Everything moves so fast in today’s
world, and dating is no exception. Online dating in particular sends
a “fasten your seatbelts, folks!” message to anyone
caught in the whirlwind of soul mate searching in the 21st
century. Are men and women seriously finding soul mates, or simply peddling
themselves shamelessly in what has become the most effective distribution
system for finding love imaginable?

Online daters construct ads that are aggressive,
clever, self-actualized, and crafty… but what impact does all this top-notch
marketing have on the human interactions that will result? Now that
you have offered your goods so effectively before meeting, can there
be any room for the real, flawed, fragile human behind the ad?

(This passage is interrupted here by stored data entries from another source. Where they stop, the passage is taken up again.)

DFT results

## WMoS₃Se in #156, (0001) biaxial strain, ε∥ = +2.4%, ε⊥ = 0
GFN1-xTB (tight binding) results
remark: doubtful: it relaxed to a cell whose proportions differ from the given one's by over 8%
hole effective mass (harmonic mean over directions): 0.617 mₑ
elastic strain energy: 12.67 meV/atom
average in-plane stress (tensile positive): 4.564 GPa

## Mn₃Co₃GaSn in #99
optB86b-vdW results
V/N: 12.6 Å3/atom

## BaCaZrTiO₆ in #216
GGA-PBEsol results
V/N: 13.1 Å3/atom

## PtSe₂ (platinum diselenide), two-dimensional (2D) nanosheet, uniaxially strained in-plane by +1%, normal to a shortest lattice vector, remaining dimensions unchanged
LAK results
remark: doubtful
average electron effective mass: 0.32 mₑ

Are we creating reality or pure
fantasy?
By the time prospective daters are ready to meet,
they not only know name, age, hometown, but also favorite color, foods
and sexual positions. We are essentially creating a marketing blitz followed
by frisky, flirtatious instant messaging, emails, past midnight phone
conversations and phone sex. Is it possible not to be disappointed
with the real thing?

John Gray’s book Mars and Venus
on a Date
cautions that the alchemy of creating a loving relationship
is a very delicate balance and must be undertaken gradually and in stages.
There are five distinct dating stages, and moving through these stages
in sequence ensures that we get the opportunity to fully know someone
and experience the best of that person before getting married.

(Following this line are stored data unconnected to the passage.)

| Compound | Space group | Method | Remark | Bulk modulus B [GPa] |
|---|---|---|---|---|
| Cu1 Rh2 Zr1 | #123 | PET-OMat-S (machine-learned potential) | - | 176 |
| Mo1 Si2 V2 | #127 | DFT-PBEsol | - | 214 |
| TaVC | P31m | SevenNet-0 (machine-learned potential) | - | 231 |
| Ge1 N3 Sr3 | #148 | PET-MAD-S 1.6 (machine-learned potential) | - | 69 |
| Ga4SnSb2Se | I-42m | SevenNet-l3i5+D3(BJ) (machine-learned potential) | - | 58 |
| Au2 Ca1 Ga3 | #191 | DFT-HSE06 | - | 76 |
| InSbS | P21/m | PET-OMat-S (machine-learned potential) | - | 16 |
| ordered CdS$_{0.25}$Te$_{0.75}$ | #25 | DFT-PBEsol | - | 45 |
| SrCaS2 | R-3m | DFT-PBEsol | - | 57 |
| As1 Na1 Sn1 | #160 | DFT-PBEsol | - | 30 |
| C1 Hf2 N2 V1 | #44 | SevenNet-l3i5 (machine-learned potential) | not the ground state | 238 |
| Co1 Ru5 Ta1 W1 | #71 | DFT-HSE06 | - | 325 |
| Ba2 Se6 Sn1 Ti1 | #225 | MACE-MPA-0 (machine-learned potential) | - | 40 |
| Ca2 Co1 La4 Ni3 | #8 | DFT-PBEsol | - | 42 |
| Cd3 Hg1 S4 Sn4 | #8 | DFT-PBEsol | - | 39 |
| I1 O6 Rh1 Sr1 | #149 | DFT-PBEsol | - | 102 |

formula; symmetry; system; theory; remark; total spin moment per cell [μ_B]; largest single-site spin moment (m_max) [μ_B]
titanium trisulphide (TiS3); P21/m; Be at the S position (site 3 of 3), 1 in every 24 substituted; rVV10; doubtful: the moment doesn't fit the electron count, so bands are partly filled on this k-mesh; 0.806; 0.243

The best approach to online dating is
to spend just enough time online to do some screening, then meet in
person. Consider online dating as if you were meeting and greeting in
Stage One (Attraction). The online daters we have talked to who end
up meeting their soul mate are the ones who have used this method exclusively
and effectively. These men and women do a lot of window shopping. If
there is no spark on the first date, they do not go out again with that
person; instead, they move on to another online hopeful.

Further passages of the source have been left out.